Griselda Delacruz brings her passion and knowledge of Mexican culture through the form of dance to local residents with her Mexican Folklorico Dance classes starting Sept. 3 at the Rick Novack Community Center.

"Ever since I touched base with it I fell in love with it," Delacruz said of her passion for Folklorico, which started when she was seven after her mother tried to interest her in activities like ballet, karate and softball.

An instructor for 10 years, Delacruz, 28, said she became dedicated to the dance professionally at 13 years old and continued from middle school through college.

A second generation Mexican, Delacruz said it's important to keep Folklorico's original form as time progresses each generation loses sight of their origins, with Folklorico losing its roots as other dances like ballet are incorporated in.

"Have to keep that tradition alive of what Folklorico is, was and means to the Mexican community," Delacruz said.

And what is Folklorico?

"It's an assortment of visually dramatic and engaging dances that often tell a story about what it was like to live in certain regions of Mexico," said Brandon McAnulty, recreation supervisor with the Hesperia Recreation and Park District.
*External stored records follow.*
Simulation summary

According to r²SCAN, orthorhombic ZnBe2S3 (Fdd2, orthorhombic) has a density of 3.10 g/cm³, an energy above competing phases of 18 meV/atom and a cohesive energy of 4.10 eV/atom.
At the r2SCAN+rVV10 level, Pd3Te2 (Cmcm) shows a shear modulus of 29 GPa and a Young's modulus of 82 GPa.
According to r²SCAN, rhombohedral InAsTe3 (R3m, rhombohedral) has a density of 5.61 g/cm³, an energy above competing phases of 61 meV/atom and a cohesive energy of 2.58 eV/atom.
At the GGA-PBEsol level, Ti2TaC3 (Pnma) shows a bulk modulus of 295 GPa.
At the r²SCAN level, Er5P4Se (Immm) shows a bulk modulus of 95 GPa.
According to r2SCAN+U, triclinic Sr16Cu7CrO28 (P1, triclinic) has a formation energy of -2.3 eV/atom.
At the r²SCAN level, hexagonal SmNiAs (P-6m2, hexagonal) shows a volume of 19 Å³/atom.
At the DD-RSH-CAM with spin-orbit coupling level, monoclinic HgAu4Ge2S7 (Cc, monoclinic) shows a calculated excess of the least direct gap over the band gap by DD-RSH-CAM of 0.01 eV.
According to RPBE, a monoclinic Y3RhGa3(20-1) slab (C2/m, monoclinic) (remark: on (20−1), next to Ga and Y) has a barrier to splitting adsorbed N2 in RPBE of 0.89 eV, a barrier to splitting gaseous N2 in RPBE of 0.20 eV, an energy of N2's fragments side by side in RPBE of -2.14 eV and a transition-state energy for splitting N2 in RPBE of 0.204 eV.
According to r²SCAN, rhombohedral CoNi6Cu (R-3m, rhombohedral) (remark: the magnetic order is undecided) has a largest atomic moment of 1.98 μB, a magnetisation of 0.82 T, a size of the spin polarisation at Fermi level of 75 % and a lead of parallel spins over the best other order of 1 meV per magnetic atom.
According to HSE, orthorhombic BaFeF4 (Cmc21, orthorhombic) has a calculated band gap of 4.0 eV.
According to a hydrogen-like model (on r2SCAN+rVV10's band mass), Ru substituting for In (Ru_In) in monoclinic ZnInGeAs3 (Cm, monoclinic) (remark: a hydrogen-like estimate) has a defect's donor level by HSE06, below the conduction-band bottom of 0.00 eV and a defect's deepest level by HSE06, from the nearer band edge of 0.00 eV.
At the r²SCAN level, Mg2Zr (C2/m) shows a net magnetic moment of 0.0 μB/atom.
According to r2SCAN+rVV10, a cubic ordered Hg0.25Cd0.75Te(100) slab (P-43m, cubic) (different surface termination) has a surface energy of 0.4 J/m2.
At the r²SCAN level, Sr2PdTiO6 (R-3) shows a volume of 12 Å³/atom.
According to r²SCAN, a bcc Nb(211) slab has a work function of 3.8 eV. Measurements on the (211) surface of Nb (Im-3m) find a work function of 4.45 eV ((211) face).
At the r²SCAN level, a cubic PdBi3(211) slab (Im-3, cubic) shows a surface energy of 0.5 J/m2.
According to r²SCAN, tetragonal CuAlTe2 (I-42d, tetragonal) has a density of 5.25 g/cm³, an energy above competing phases of -37 meV/atom and a cohesive energy of 3.43 eV/atom. In experiments on it, the density is 5.5 g/cm³ (chalcopyrite).
According to r2SCAN+rVV10, Sr3In3Al (C2/m) has a density of 4.72 g/cm³, an energy above competing phases of 19 meV/atom, a cohesive energy of 3.01 eV/atom and a states at Fermi level of 0.63 per eV per atom.
At the r²SCAN level, Chevrel-type CdMo6Se8 shows a density of 6.95 g/cm³, an energy above competing phases of 31 meV/atom, a cohesive energy of 4.26 eV/atom and a states at Fermi level of 0.65 per eV per atom.
At the r2SCAN+rVV10 level, monoclinic Cs2Ga2As2O (C2/m, monoclinic) shows a volume of 26 Å³/atom.
At the r²SCAN level, gruzdevite (Cu6Hg3Sb4S12) shows a density of 5.66 g/cm³, an energy above competing phases of 16 meV/atom and a cohesive energy of 3.11 eV/atom. Experiment gives it a density of 5.88 g/cm³ (gruzdevite, calculated from X-ray cell).
According to r²SCAN, a monoclinic Gd7TmGa8O24(120) slab (Cm, monoclinic) has a surface energy of 1.4 J/m2.
At the r2SCAN+rVV10 level, trigonal Ag2GaAlO4 (P-3m1, trigonal) shows a shear modulus of 54 GPa and a Young's modulus of 147 GPa.
At the a hydrogen-like model (on r2SCAN's band mass) level, Zn substituting for In (Zn_In) in chalcopyrite CuInS2 (remark: a hydrogen-like estimate) shows a defect's acceptor level, above the valence-band top of 0.07 eV and a defect's deepest level, from the nearer band edge of 0.07 eV.
According to a search for other structures (r2SCAN, from learned potentials' guesses), monoclinic Zr3NiGa3 (C2/m, monoclinic) has a height above the crystal of the lowest other structure that a search finds of 20 meV per atom.
At the r²SCAN level, monoclinic InSbO4 (P21/c, monoclinic) (non-spin-polarized) shows a formation energy of -1.7 eV/atom.
At the HSE level, tetragonal Ag3Hg2In3Te8 (P-4, tetragonal) shows a calculated least direct gap of 0.69 eV.
At the r²SCAN level, a dilute Mg solute in monoclinic MgNb18Ga11 (C2, monoclinic) (remark: with the Mg on Nb) shows a heat of solution of the dopant of 0.41 eV, a heat of solution of the dopant at saturation of 0.49 eV, a change of volume by one atom of the dopant of 2.2 Å³ and a binding energy of the dopant with a vacancy of 0.52 eV.
At the HSE level, tetragonal In2AlSb3 (I-4m2, tetragonal) shows a calculated least direct gap of 0.94 eV and a calculated band gap with spin-orbit coupling of 0.70 eV.
At the r2SCAN+U+rVV10 level, Mn3(SeO3)4 (P-1) shows a bulk modulus of 29 GPa.
At the r²SCAN level, K in an interstitial position (K_i) in zinc-blende Ge0.5Si0.5 (F-43m, cubic) (remark: may include the filling of a band) shows a binding energy of one added K atom of -4.03 eV and a voltage for one added K atom of -4.03 V.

"Traditional dances from Mexican culture, we'll start with different states of Mexico each one with it's own representative dance," said Delacruz. With hundreds of dances to choose from, September's class will start in Northern Mexico with polkas from the "Tamaulipas" region.

One dance of the "Tamaulipas" is to the song "El Cerro de la Silla" which men danced to as a way to court women in the '30s, according to Delacruz.
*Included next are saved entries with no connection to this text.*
Computed values

r2SCAN gives NbAu(111) in Cmme (outermost layer Nb, subsurface Au) a mean in-plane tensile surface stress of 2.9 N/m.

r2SCAN gives Ti2Pd3(110) in Cmcm (outermost layer Pd, subsurface Ti) a mean in-plane tensile surface stress of 0.8 N/m.

r2SCAN predicts that the (100) surface of TiB in Pnma (ending in Ti over B) has a mean in-plane tensile surface stress of 1.1 N/m.

r2SCAN gives LaCuSn(10-12) in P6_3/mmc (outermost layer CuSn, subsurface 2 La) a mean in-plane tensile surface stress of 1.3 N/m.

r2SCAN predicts that Hf2Pt3(001) in I4/mmm (outermost layer Pt, subsurface Hf) has a mean in-plane tensile surface stress of 4.4 N/m.

r2SCAN predicts that Ti3GaN(130) in Cmcm (outermost layer Ga, subsurface 3 Ti) has a mean in-plane tensile surface stress of 2.1 N/m.

r2SCAN predicts that the (100) surface of CuSnIrS4 in Imma (ending in half a plane of Sn over S) has a mean in-plane tensile surface stress of 0.2 N/m.

r2SCAN predicts that TiGeSb(100) in P4/nmm (outermost layer TiGeSb, subsurface TiGeSb) has a mean in-plane tensile surface stress of 1.3 N/m.

r2SCAN+rVV10 predicts that ZrTe3(101) in P2_1/m (outermost layer Te, subsurface Zr, Te, Te and Te) has a mean in-plane tensile surface stress of -0.1 N/m.

r2SCAN predicts that the (010) surface of CaMg2Rh in Pnma (ending in Mg over CaRh) has a mean in-plane tensile surface stress of 1.1 N/m.

r2SCAN+rVV10 gives AgBSe2(01-1) in P-1 (outermost layer Se, subsurface B and Ag) a mean in-plane tensile surface stress of 0.1 N/m.

r2SCAN predicts that the (110) surface of ZrPtSn in F-43m (ending in ZrPtSn over ZrPtSn) has a mean in-plane tensile surface stress of 1.6 N/m.

r2SCAN predicts that LaPtSn3(001) in Cmmm (outermost layer half a layer of LaSn, subsurface PtSn2) has a mean in-plane tensile surface stress of 1.1 N/m.

r2SCAN gives Pt5ZnP(001) in P4/mmm (outermost layer half a layer of P, subsurface 2 Pt) a mean in-plane tensile surface stress of 0.9 N/m.

r2SCAN+rVV10 predicts that cubic BaPtAs(100) (outermost layer As, subsurface Ba) has a mean in-plane tensile surface stress of 1.1 N/m.

r2SCAN gives alpha2-Ti3Al(0001) (outermost layer Ti3Al, subsurface Ti3Al) a mean in-plane tensile surface stress of 1.1 N/m.

r2SCAN gives the (20-1) surface of Nb4RhPt3 in C2/m (ending in half a plane of Pt over Nb, Pt, Nb and Rh) a mean in-plane tensile surface stress of 0.8 N/m.

r2SCAN+rVV10 predicts that rock-salt TmSb(110) (outermost layer TmSb, subsurface TmSb) has a mean in-plane tensile surface stress of 1.3 N/m.

r2SCAN gives ErMoB4(211) in Pbam (outermost layer Mo2B7, subsurface Er2B) (remark: 4f levels left out) a mean in-plane tensile surface stress of 2.1 N/m.

r2SCAN predicts that the (100) surface of Ni3B in Pnma (ending in Ni over B) has a mean in-plane tensile surface stress of 2.7 N/m.

r2SCAN predicts that Y4C7(10-2) in P2_1/c (outermost layer C, subsurface YC, C and Y) has a mean in-plane tensile surface stress of 1.3 N/m.

r2SCAN gives Pt2HfSi(112) in Cmcm (outermost layer PtSi, subsurface PtHf) a mean in-plane tensile surface stress of 2.0 N/m.

r2SCAN gives Sc6Ni5(011) in Immm (outermost layer Sc, subsurface Ni and Sc) a mean in-plane tensile surface stress of -0.1 N/m.

r2SCAN gives the (100) surface of TiRu7O16 in Immm (ending in 4 O over TiRu7O8) a mean in-plane tensile surface stress of 1.4 N/m.

r2SCAN predicts that A15 V3Ga(111) in Pm-3n (outermost layer half a layer of V, subsurface Ga) has a mean in-plane tensile surface stress of 1.3 N/m.

r2SCAN predicts that Fe3B4(011) in Immm (outermost layer half a layer of Fe, subsurface B) has a mean in-plane tensile surface stress of 1.9 N/m.

r2SCAN predicts that Heusler Co2HfAl(100) (outermost layer half a layer of Co, subsurface HfAl) has a mean in-plane tensile surface stress of 2.9 N/m.

r2SCAN gives LaAgW2O8(11-1) in C2/m (outermost layer O, subsurface O) a mean in-plane tensile surface stress of 1.0 N/m.

r2SCAN gives Y2Mg3Ag2(010) in C2/m (outermost layer Y2Mg3Ag2, subsurface Y2Mg3Ag2) a mean in-plane tensile surface stress of 0.1 N/m.

r2SCAN predicts that the (10-10) surface of MnNb4S8 in P63/mmc (ending in half a plane of Nb over 2 S) has a mean in-plane tensile surface stress of 1.1 N/m.

r2SCAN predicts that Ti3VC3(001) in Cmcm (outermost layer Ti3VC3, subsurface Ti3VC3) has a mean in-plane tensile surface stress of 2.2 N/m.

r2SCAN predicts that the (001) surface of stannite Cu2HgSnSe4 in I-42m (ending in half a plane of Cu over 2 Se) has a mean in-plane tensile surface stress of 0.1 N/m.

This particular dance will have boys wearing a costume much like a bullfighter would wear; complete with a red scarf while girls will wear a dress that has a floral print, high boots and a flower. The expression of the dance is completed by colorful costumes with reds, blues and oranges incorporated into them, Delacruz said.

"I enjoy teaching a lot and I want to bring what I know to the kids in the community," she said. Participants will not only learn how to dance but will also grow in "discipline, self-motivation and self-confidence."